We think the conclusion is fully supported by the evidence, reasoning and authorities cited by the Tax Court. Government counsel have added the following relevant and supporting citations of authority in their brief: Helvering v. Bruun, 309 U.S. 461, 60 S. Ct. 631, 84 L. Ed. 864; Commissioner of Internal Revenue v. Paley, 9 Cir., 232 F.2d 915, certiorari denied 352 U.S. 838, 77 S. Ct. 59, 1 L. Ed. 2d 56; United States v. Shapiro, 8 Cir., 178 F.2d 459; Commissioner of Internal Revenue v. Whitney, 2 Cir., 169 F.2d 562, certiorari denied 335 U.S. 892, 69 S. Ct. 246, 93 L. Ed. 429; Baltzell v. Mitchell, 1 Cir., 3 F.2d 428.
The Tax Court's observation that "if the petitioners had been doing business as individual sole proprietors in the United States, there would be no question that the Statute would be ineffective to exclude this income" recurs to mind throughout each argument that has been presented for allowing the exemption claimed here.

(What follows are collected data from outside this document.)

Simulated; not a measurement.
{"formula": "Ag8GeS6", "space_group": "Pmn2_1", "property": "spin–orbit splittings at the band edges", "method": {"name": "r²SCAN with spin–orbit coupling", "program": "dft", "known_error": "In our tests on 11 semiconductors with no atom heavier than tellurium, r²SCAN's split-off energies were typically 5% under the measured ones (in Carrier and Wei, arXiv:cond-mat/0403409), while its gaps are usually too narrow, and its spin splittings have had only one test against measurement (Sakano et al., arXiv:1205.3005)."}, "notes": ["The bands, and so the gap, were made self-consistent with spin–orbit coupling, with no atom moved.", "Coordinates of k are in the reciprocal axes of the conventional cell.", "The remaining notes are on the crystal's structure and ground state.", "r²SCAN puts Cu's and Ag's filled d levels too high, so such a compound's gap is typically 0.6 to 1.1 eV too narrow, and can close."], "caution": "Some of these results are doubtful; see the notes after them.", "values": {"r²SCAN_gap_without_the_coupling_eV": 0.6, "r²SCAN_gap_with_the_coupling_eV": 0.55, "valence_top_at": "near k = (0.12, 0.08, 0)", "conduction_bottom_at": "Γ", "valence_spin_splitting_meV": 70, "valence_spin_splitting_coefficient_α_eV_Å": 1.1, "conduction_spin_splitting_meV": 0, "conduction_spin_splitting_coefficient_α_eV_Å": "under 0.05"}, "measured": ["Measured on Ag8GeS6 (α''): band gap 1.39 eV (293 K, photoconductivity red edge).", "Measured on Ag8GeS6 (Pna21): band gap 1.39 eV (single crystal, photocurrent quantum yield spectra)."], "structure": {"cell": {"a": 7.672, "b": 7.48, "c": 10.54}, "sites": [["Ag", "2a", 0, 0.124, 0], ["Ag", "2a", 0, 0.2122, 0.442], ["Ag", "4b", 0.2018, 0.647, 0.1167], ["Ag", "4b", 0.2041, 0.6059, 0.8279], ["Ag", "4b", 0.2034, 0.0303, 0.2308], ["Ge", "2a", 0, 0.7457, 0.483], ["S", "2a", 0, 0.3038, 0.2122], ["S", "2a", 0, 0.5081, 0.6117], ["S", "2a", 0, 0.7873, 0.9649], ["S", "2a", 0, 0.983, 0.61], ["S", "4b", 0.2402, 0.7452, 0.3646]], "relaxed_in": "r²SCAN", "starting_structure": "a calculated one from the Alexandria database"}, "ground_state": {"method": "r²SCAN", "program": "dft", "energy_above_hull_meV_per_atom": 0, "magnetic_order": "none"}, "notes_on_the_results": {"notes": ["r²SCAN's gap with the coupling, 0.55 eV, is well under HSE06's with spin–orbit coupling, 1.14, which can make the spin splittings many times too large.", "Without the coupling, neither edge is a threefold level that lies clear of the other bands, so no split-off energy is given.", "Spins at the valence edge: the band's two branches lie 70 meV apart. The edge lies 0.124 Å⁻¹ from Γ, where time reversal makes them meet, and 35 meV higher than the band there. Near Γ they part by 2αk, with a linear coefficient α of 1.11 eV Å along [0 1 0] and next to nothing across it. The edge's offset is partly in a direction with less splitting, and parts the levels only as 0.070 Å⁻¹ would at the largest α. The spins keep mostly to one axis, along [1 0 0]. Their component along it makes up 100% of their squared length, with each direction of k weighted by its splitting squared. Rashba's pattern makes up 49% of the spins' squared length, with the same weights.", "Spins at the conduction edge: the band's two branches lie within 1 meV of each other. Near Γ they have no splitting that is linear in k, or one with a coefficient under 0.05 eV Å. The fit gives about 0.043, which is too small to be resolved here."]}, "run_times": {"this_property": ["r²SCAN+SOC single point with band energies (30 atoms, 24 k-points, with a search for the band edges over many further k-points): 9.0 min on 16 vCPUs (Intel Xeon)."]}}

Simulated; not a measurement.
{"formula": "Ta3SBr7", "space_group": "Cm", "property": "band gap", "method": {"name": "HSE06, without phonons or spin–orbit coupling, but for the values that name the coupling", "program": "dft", "known_error": "We have no test on such crystals, and in our tests on other compounds of early transition metals HSE06 was usually wider than the measured gap, mostly an edge of absorption, by 0.4 to 1.0 eV."}, "notes": ["HSE06's band edges were sought on its k-mesh, at points where the ground state's bands lie at or near their edges, and where its own levels pointed to a narrower gap. So a place that symmetry doesn't fix is usually taken from those bands, and is only rough.", "The change that spin–orbit coupling makes to the gap is from HSE06 made self-consistent with it.", "Coordinates of k are in the reciprocal axes of the conventional cell."], "values": {"band_gap_eV": 1.58, "gap_type": "indirect, but nearly direct", "valence_top_at": "near k = (0.46, 0.59, −0.35)", "conduction_bottom_at": "zone-boundary point k = (1, 0, −0.5)", "least_direct_gap_eV": 1.6, "least_direct_gap_at": "zone-boundary point k = (1, 0, −0.5)", "band_gap_with_spin_orbit_eV": 1.58, "least_direct_gap_with_spin_orbit_eV": 1.6}, "structure": {"cell": {"a": 12.271, "b": 7.081, "c": 8.775, "beta": 133.88}, "sites": [["Ta", "2a", 0, 0, 0], ["Ta", "4b", 0.2015, 0.2007, 0.0014], ["S", "2a", -0.0016, 0, 0.7253], ["Br", "2a", 0.4367, 0, 0.2709], ["Br", "2a", 0.5209, 0, 0.7766], ["Br", "2a", 0.91, 0, 0.2203], ["Br", "4b", 0.1819, 0.2534, 0.2686], ["Br", "4b", 0.2736, 0.2463, 0.7758]], "relaxed_in": "r²SCAN+rVV10", "starting_structure": "a calculated one from the Materials Project"}, "ground_state": {"method": "r²SCAN+rVV10", "program": "dft", "energy_above_hull_meV_per_atom": 0, "band_gap_eV": 1.0, "band_gap_with_spin_orbit_eV": 1.0, "magnetic_order": "none"}, "run_times": {"this_property": ["HSE06 single point with band energies, 2 runs (11 atoms): 10 s (16 k-points, bands at 2 k-points) and 26 s (4×4×4 k-mesh, bands at 3 k-points) on 16 vCPUs (AMD EPYC).", "HSE06+SOC single point with band energies (11 atoms, 16 k-points, bands at 2 k-points): 2.9 min on 16 vCPUs (AMD EPYC).", "Together these used 55 vCPU-minutes."]}}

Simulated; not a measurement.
{"formula": "MgV3O7", "space_group": "Pnma", "property": "refractive index and optical absorption", "method": {"name": "r²SCAN+U by independent particles, moved to HSE06's gap, without excitons, local fields, phonons or spin–orbit coupling", "program": "dft", "known_error": "We have no test on magnets, and in our tests on 54 other crystals with direct gaps over 1.2 eV, it missed the refractive index measured below the gap by 3% on average."}, "notes": ["In a magnet one shift for all transitions is crude, and those within an ion's own shell, which colour many such crystals, are missing. Its magnetic order, with its orbitals, has less symmetry than the given structure, and so adds to any difference between polarisations. Domains, or warmth, would average that part out.", "The onsets share the error of HSE06's gap. In our tests on seven magnetic oxides of Ti or V, HSE06's gap was 0.9 to 2.2 eV wider than the measured one.", "Coordinates of k are in the reciprocal axes of the conventional cell.", "The remaining notes are on the crystal's structure and ground state.", "r²SCAN+U can choose the wrong magnetic order, or give one to a crystal that really has none.", "A U can give moments to a compound with one d electron that really has none, as it does the metal SrVO₃, and VO₂, whose ions really pair."], "caution": "The crystal's structure or ground state is in some doubt; see the notes after the results.", "structure": {"cell": {"a": 9.985, "b": 10.062, "c": 5.241}, "sites": [["Mg", "4c", 0.0822, 0.25, 0.1583], ["V", "4c", 0.2869, 0.25, 0.7026], ["V", "8d", 0.1813, 0.5265, 0.7124], ["O", "4c", 0.4492, 0.25, 0.68], ["O", "8d", 0.0329, 0.5923, 0.7267], ["O", "8d", 0.2144, 0.121, 0.9522], ["O", "8d", 0.2158, 0.1188, 0.4698]], "relaxed_in": "r²SCAN+U (U = 1 eV on V)", "starting_structure": "a calculated one from the Alexandria database"}, "values": {"refractive_index_at_long_wavelengths": 1.98, "electronic_permittivity": 3.92, "refractive_index_at_589_nm": 2.03, "refractive_index_at_589_nm_by_polarisation": {"along a": 2.15, "along b": 1.99, "along c": 1.93}, "birefringence_at_long_wavelengths": 0.215, "birefringence_at_589_nm": 0.223, "abbe_number": 29, "onset_of_direct_absorption_at_1_per_μm_eV": 3.84, "onset_above_band_gap_eV": 0.0, "onset_of_direct_absorption_at_10_per_μm_eV": 4.42, "direct_absorption_at_589_nm_per_μm": 0, "efficiency_of_an_ideal_solar_cell_0.5_μm_thick_by_direct_absorption_percent": 0.2}, "ground_state": {"method": "r²SCAN+U", "program": "dft", "energy_above_hull_meV_per_atom": 30, "magnetic_order": "antiferromagnetic", "kind_of_order_is_decided_in_this_method": false}, "notes_on_the_results": {"notes": ["Every transition is moved up by 1.60 eV, which makes the least direct gap 3.84 eV, as in HSE06. That is also its band gap.", "The transition across r²SCAN+U's least direct gap, at a point near k = (0.5, 0.01, 0.24), is weak: its Kane energy 2|p|²/m is 0.01 eV, as a mean over polarisations (0.01 along a, 0.03 along b and 0.00 along c). No transition at that point up to 3.0 eV higher has a mean Kane energy of 1 eV.", "The polarisations' onsets lie close together: their spread, from where one reaches 1 per μm to where all do, is 0.01 eV.", "Up to 11 eV, the mean ε₂, smoothed, has peaks of 0.85 at 4.5 eV and 7.4 at 7.9 eV.", "The remaining notes are on the crystal's structure and ground state.", "The magnetic order is undecided, since the lowest states are too close to rank with confidence."]}, "run_times": {"this_property": ["HSE06 single point with band energies (44 atoms, 16 k-points, bands at 7 k-points, spin-polarised): 1.8 min on 32 vCPUs (AMD EPYC).", "r²SCAN+U single point with independent-particle optics, 2 runs (44 atoms, 72 k-points, spin-polarised): 3.6 min (1 k-point for the optics, 120 empty bands) and 74 min (179 empty bands) on 16 vCPUs (AMD EPYC).", "Together these used 22 vCPU-hours."]}}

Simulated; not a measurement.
{"formula": "LiSr2(CN2)Br3", "space_group": "Fd-3m", "property": "Bader charges", "method": {"name": "r²SCAN, with Bader's analysis of the density", "program": "our DFT code", "known_error": "In our tests on over 100 crystals, our DFT code's and VASP's mean charges of an element differed by 0.01 e in the median, and by about 0.3 e at most, in perchlorates, where our DFT code's match a calculation with all the electrons."}, "notes": ["A Bader charge is not an oxidation state: in a salt it's usually smaller, and in an alloy it also counts how the atoms share the space.", "Our own script averages the atoms' charges, and gives any maximum of the density on a bond between two like atoms of a non-metal or metalloid to those atoms.", "The remaining notes are on the crystal's structure and ground state.", "The gap in r²SCAN is typically 20 to 30% too narrow, by our tests."], "values": {"mean_charges_e": {"Li": 0.92, "Sr": 1.62, "C": 1.73, "N": -1.66, "Br": -0.85}, "mean_basin_volumes_Å3": {"Li": 4.0, "Sr": 18.6, "C": 6.5, "N": 16.9, "Br": 38.1}}, "structure": {"origin_choice": 2, "cell": {"a": 14.632}, "sites": [["Li", "16c", 0, 0, 0], ["Sr", "32e", 0.2783, 0.2783, 0.2783], ["C", "16d", 0.5, 0.5, 0.5], ["N", "32e", 0.4517, 0.4517, 0.4517], ["Br", "48f", 0.3211, 0.125, 0.125]], "relaxed_in": "r²SCAN", "starting_structure": "a calculated one from the Materials Project"}, "ground_state": {"method": "r²SCAN", "program": "our DFT code", "energy_above_hull_meV_per_atom": 0, "magnetic_order": "none"}, "run_times": {"this_property": ["Our DFT code, r²SCAN single point with Bader charges (36 atoms, 4×4×4 k-mesh): 39 s on 4 vCPUs (AMD EPYC)."]}}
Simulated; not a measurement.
{"formula": "Zn4GaSn", "space_group": "F-43m", "property": "Mössbauer parameters", "of": {"nucleus": "119Sn"}, "method": {"name": "r²SCAN", "program": "dft", "known_error": "In our tests its isomer shifts missed 27 measured ones by 0.12 mm/s on average, and its splittings were typically a quarter off, and too large for tin(II)."}, "notes": ["The parameters are for atoms at rest. Velocities are for the γ ray of 23.87 keV.", "The isomer shift is against CaSnO₃ or SnO₂, from the density at the nucleus by a straight line that is fitted to the measured shifts of 27 sites. How well it ranks similar crystals hasn't been tested.", "The values leave out spin–orbit coupling.", "The remaining notes are on the crystal's structure and ground state.", "r²SCAN puts grey tin, the reference for Sn, about 0.1 eV per atom too far below white tin, the metal (against the real difference in Mehl et al., arXiv:2010.07168). So a metal's formation energy can be about 0.1 eV too high for each Sn atom, as our fit to measured intermetallics also finds, with a wide scatter. That changes its energy above the hull only where elemental Sn is a competing phase."], "values": {"sites": {"Sn": {"isomer_shift_mm_per_s": 2.81, "quadrupole_splitting_mm_per_s": 0}}}, "structure": {"cell": {"a": 7.478}, "sites": [["Zn", "16e", 0.6256, 0.6256, 0.6256], ["Ga", "4a", 0, 0, 0], ["Sn", "4c", 0.25, 0.25, 0.25]], "relaxed_in": "r²SCAN", "starting_structure": "a calculated one from the Alexandria database"}, "ground_state": {"method": "r²SCAN", "program": "dft", "energy_above_hull_meV_per_atom": 169, "magnetic_order": "none"}, "notes_on_the_results": {"notes": ["By Löwdin's projections, Sn's valence shell holds 1.76 s and 3.08 p electrons. These counts move charge from anions to cations, so they compare only between sites with like neighbours, and to about 0.03 electron. In a few test crystals an s electron was worth about +3.6 mm/s of shift, and a p electron −0.4."]}, "run_times": {"this_property": ["r²SCAN single point with electric field gradients, 2 runs (6 atoms): 23 s (16×16×16 k-mesh) and 26 s (12×12×12 k-mesh) on 4 vCPUs.", "r²SCAN single point (6 atoms, 1,024 k-points): 21 s on 4 vCPUs (Intel Xeon).", "Together these used 4.7 vCPU-minutes."]}}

Section 251 does not accord its exemption to members of a partnership in any express words, but the exemption inures to partners because the Government looks to them as the ones who pay the taxes in respect to their partnerships' profits. The taxpayers here must bring themselves within the requirements of Section 251(a) (3) by proof that each was a citizen, 50 per cent of whose gross income was "derived from the active conduct of a trade or business within a possession of the United States either on his own account or as an employee or agent of another". Each did meet the requirement of "deriving income from the active conduct of a business within a possession" on the basis of a business conducted by him in partnership by treating it as a business conducted by the citizen on his own account to the extent of his proportionate interest in the business. When so treated, his share of the gross income of the business is necessarily his gross income. A citizen who conducts a business on his own account must be charged with the gross income of the business. Neither taxpayer in this case, when properly charged with his share of the gross income of the Canal Zone business, can meet the 80 per cent requirement of the Section. As stated by the Tax Court, "Congress was careful to employ the gross income concept and we are powerless to modify it by use of the net income approach".
We have carefully considered each of petitioners' contentions but, in view of the reasoning of the Tax Court with which we are in accord, none appears to require further discussion by this Court, and the decisions of the Tax Court are approved. The cases are remanded to the Tax Court to take appropriate action relating to amendment of its decisions in respect to the amounts of tax deficiencies involved in accord with the stipulation of the parties filed herein on September 27, 1957.